Fitch’s Paradox of Knowability

What is Fitch’s Paradox of Knowability?

Fitch’s Paradox of Knowability is a puzzle about what we can know. Imagine that there is a huge library with all the facts about the universe. Some books are read by people, and some are not. Now, suppose someone claimed that even the unread books could be read – every single truth in the library was available for someone to eventually learn. But here’s the twist: if every truth could be known, then why are there still unread books? Shouldn’t they all be read by now if they can be known? The paradox comes from this confusing situation. We expect some books to be left unread, but the claim that every truth can be known seems to say they should all be read. This is what creates the puzzle: the belief that every fact can be discovered conflicts with the fact that some truths are still unknown.

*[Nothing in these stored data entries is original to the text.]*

Computed values

Task: estimate the r2SCAN meta-GGA result for In2W3N6 (P6322, no. 182).
Answer: mass per unit volume 11.45 g/cm^3, energy above the lowest-energy combination of other phases 78 meV atom⁻¹, atomization energy per atom 5.55 eV atom⁻¹ and density of states at the Fermi level 0.04 per eV per atom

Q: What does r2SCAN meta-GGA give for the (3 1 0) Mg4HgS5 surface (I-4, no. 82)?
A: The surface formation energy is 0.70 J/m2.

Q: What does r2SCAN meta-GGA give for Ca3GaO (Imma)?
A: The mass per unit volume is 3.15 g/cm^3, the atomization energy per atom is 3.90 eV atom⁻¹ and the density of states at the Fermi level is 0.725 per eV per atom.

Q: What does r2SCAN meta-GGA give for a neutral Mg vacancy in Mg2NiRhAs2 (P-4m2) (Mg-rich)?
A: The defect formation enthalpy ΔHf is -1.59 eV.

Task: estimate the r2SCAN meta-GGA result for SrNbO3F (Pna21, no. 33).
Answer: calculated bandgap energy 3.64 eV

Task: estimate the the study of doping limits (r2SCAN, against HSE06's band edges) result for CuTi5TaO13 (Cm, no. 8).
Answer: CBM energy minus n-type Fermi-level pinning energy 1.53 eV

Q: What does r2SCAN meta-GGA give for TbBeP (P63/mmc, no. 194) (remark: 4f moments left out)?
A: The magnetic moment per atom is 0.00 μB/atom.

Q: What does r2SCAN+rVV10 give for orthorhombic antiperovskite Ba3SiO?
A: The mean surface energy of the equilibrium morphology is 0.61 J/m2, the fractional area of the dominant set of symmetry-equivalent faces on the Wulff polyhedron is 62 %, the equilibrium morphology flatness is 1.03, the degree of elongation of the equilibrium particle shape is 1.04, the Wadell sphericity of the Wulff polyhedron is 0.92 and the nanoparticle formation energy (size 5 nm) is -1.297 eV atom⁻¹.

Task: estimate the the study of doping limits (r2SCAN+rVV10, against HSE06's band edges) result for KInTe2 (I4/mcm, no. 140).
Answer: CBM energy minus n-type Fermi-level pinning energy -0.40 eV

Task: estimate the r2SCAN meta-GGA result for Hf2Ta4Rh5Ir2Sb7 (C2).
Answer: calculated direct band gap 1.38 eV

Task: estimate the HSE06 hybrid DFT result for Ta2O5 (Pmmn, no. 59).
Answer: magnetic moment per atom 0.00 μB/atom

Q: What does HSE06+D3 give for GeSi9 (R3m, no. 160)?
A: The magnetic moment per atom is 0.00 μB/atom.

Q: What does HSE06 hybrid DFT give for Al2SiO5 (C2/c, no. 15)?
A: The calculated direct band gap is 7.99 eV.
When Al2SiO5 (Pnma) is measured, the band gap is 9.1 eV (single crystal, XPS valence edge plus core-level electron energy loss onset).

Task: estimate the r2SCAN+rVV10 result for Cs8PdI6 (I4/mmm).
Answer: ΔHf -1.40 eV atom⁻¹

Task: estimate the r2SCAN+D4 result for Ge3I4Br2 (C2/m, no. 12).
Answer: calculated direct band gap 2.29 eV

Task: estimate the r2SCAN meta-GGA result for La2CoRu (Amm2).
Answer: magnetic moment per atom 0.00 μB/atom

Task: estimate the r2SCAN+rVV10 result for the (0 0 1) Eu3IrC4 surface (C2/m, no. 12).
Answer: surface formation energy 0.97 J/m2

Task: estimate the r2SCAN meta-GGA result for MgHgO2 (P63/mmc).
Answer: atomic volume 13.3 Å^3/atom

Task: estimate the r2SCAN meta-GGA result for the (0 1 2) PbLa7GaAl7O24 surface (P1, no. 1).
Answer: surface formation energy 1.57 J/m2

Q: What does r2SCAN meta-GGA give for Ba2ThTa2N6 (I4/mmm, no. 139)?
A: The atomic volume is 16.2 Å^3/atom.

Task: estimate the r2SCAN meta-GGA result for the (0 1 0) FeSiP6 surface (C2/m, no. 12) (non-spin-polarized).
Answer: surface formation energy 1.14 J/m2

Task: estimate the r2SCAN meta-GGA result for LiAlGeSiN4 (I-4, no. 82).
Answer: mass per unit volume 3.91 g/cm^3, energy above the lowest-energy combination of other phases 43 meV atom⁻¹ and atomization energy per atom 5.13 eV atom⁻¹

Task: estimate the r2SCAN meta-GGA result for the (0 1 1) SnGeO4 surface (P21/c, no. 14).
Answer: surface formation energy 1.13 J/m2

Task: estimate the r2SCAN meta-GGA result for NaCuSe (Pnma).
Answer: shear modulus 8 GPa and modulus of elasticity in tension 21 GPa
Simulation summary

r2SCAN with semicore states gives an O atom (bonded to 1 In, 1 Ga and 1 Zn at 1.82 to 2.08 Å) in low-density a-InGaZnO₄ model with ρ = 5.24 g·cm⁻³ (pristine, quenched model 7) (remark: such values missed their lab check; a learned potential made the glass) a ¹⁷O quadrupole coupling C_Q (eQV_zz/h) of 4.31 MHz.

| Crystal | Space group | Case | Theory | Eg of the adopted band structure in HSE06 with spin-orbit interaction [eV] |
|---|---|---|---|---|
| ordered In0.75Al0.25P | I-42m, No. 121 | temperature: 900, bands: hse06, carriers: holes, doping: 19 | r2SCAN's bands fitted to HSE06's (with spin-orbit coupling) | 2.02 |
| CuHg2AlS4 | I-4, No. 82 | - | r2SCAN's bands fitted to HSE06's (with spin-orbit coupling) | 1.33 |
| BaSe2S | P-421m, No. 113 | - | r2SCAN's bands fitted to HSE06's (with spin-orbit coupling) | 1.86 |
| wurtzite-stannite Cu2HgSiS4 | - | - | r2SCAN's bands fitted to HSE06's (with spin-orbit coupling) | 1.64 |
PBE0-D3(BJ)/SMD//B3LYP-D4 gives the aqueous cleavage of the Ge-Si bond of GeH3-SiH3 (a cluster model of SiGe) by OH⁻ (3 further explicit waters, etchant at 1 mol/L, direct path with no adduct) (remark: this method missed its lab check) a Gibbs energy of the reactant complex relative to the separated reactants (25 °C) of 30.3 kJ/mol, a Gibbs energy of the first transition state relative to the separated reactants (Ge-O forms and Ge-Si breaks, 25 °C) of 113.7 kJ/mol, a Gibbs energy of the intermediate relative to the separated reactants (with the bond broken and a new group on the center, 25 °C) of 103.3 kJ/mol, a Gibbs energy of the second transition state relative to the separated reactants (H transfer, 25 °C) of 106.6 kJ/mol and a Gibbs energy of the product complex relative to the separated reactants (25 °C) of 30.2 kJ/mol.
ωB97M-V/C-PCM//B3LYP-D4 gives the aqueous cleavage of the Si-O bond of Si(OH)2-O in the ring Si(OH)2O(Si(OH)2O) (a cluster model of strained SiO2) by water (helped by H3PO4) (extra explicit waters: 3, etchant: 1 M, mechanism: associative) (remark: this method missed its lab check) a Gibbs energy of the reactant complex relative to the separated reactants (25 °C) of 28.7 kJ/mol, a Gibbs energy of the first transition state relative to the separated reactants (Si-O forms, 25 °C) of 35.8 kJ/mol, a Gibbs energy of the first intermediate relative to the separated reactants (adduct, 25 °C) of 13.6 kJ/mol, a Gibbs energy of the second intermediate relative to the separated reactants (adduct, 25 °C) of 37.2 kJ/mol and a Gibbs energy of the product complex relative to the separated reactants (25 °C) of -74.1 kJ/mol.
r2SCAN-D4/SMD//B3LYP-D4 gives the aqueous cleavage of the Si-O bond of Si(OH)2-O in the ring Si(OH)2O(SiH2O) (a cluster model of strained SiO2) by water (helped by H3PO4) (extra explicit waters: 3, etchant: 1 M, mechanism: associative) (remark: this method missed its lab check) a Gibbs energy of the reactant complex relative to the separated reactants (25 °C) of 14.0 kJ/mol, a Gibbs energy of the first transition state relative to the separated reactants (Si-O forms, 25 °C) of 28.2 kJ/mol, a Gibbs energy of the intermediate relative to the separated reactants (adduct, 25 °C) of 14.1 kJ/mol and a Gibbs energy of the product complex relative to the separated reactants (25 °C) of -91.4 kJ/mol.
ωB97M-V/C-PCM//B3LYP-D4 predicts that H2O2-mediated oxidation of the silicon model compound Si(SiH3)3–H at the Si–H bond in aqueous solution (with 3 extra water molecules treated explicitly, 1 mol L⁻¹ etchant, oxidation via a multistep mechanism) (remark: this method missed its lab check) has a Gibbs energy of the reactant complex relative to the separated reactants (25 °C) of 33.0 kJ/mol, a Gibbs energy of the first transition state relative to the separated reactants (Si-O forms and 2 H transfers, 25 °C) of 123.1 kJ/mol, a Gibbs energy of the intermediate relative to the separated reactants (adduct, 25 °C) of 121.3 kJ/mol, a Gibbs energy of the second transition state relative to the separated reactants (H-O forms, Si-H breaks and O-O breaks, 25 °C) of 154.8 kJ/mol and a Gibbs energy of the product complex relative to the separated reactants (25 °C) of -375.3 kJ/mol.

Fitch’s Paradox of Knowability is like saying that every secret can be figured out, but then finding out that if this were true, there wouldn’t be any secrets left. But there are still secrets, which makes it a riddle.

It’s like a math problem that doesn’t add up. You have two ideas that seem good on their own — one, that every true thing can be known, and two, that there are true things nobody knows. Yet when you put them together, they don’t work out, because they suggest if one thing is correct, the other one can’t be.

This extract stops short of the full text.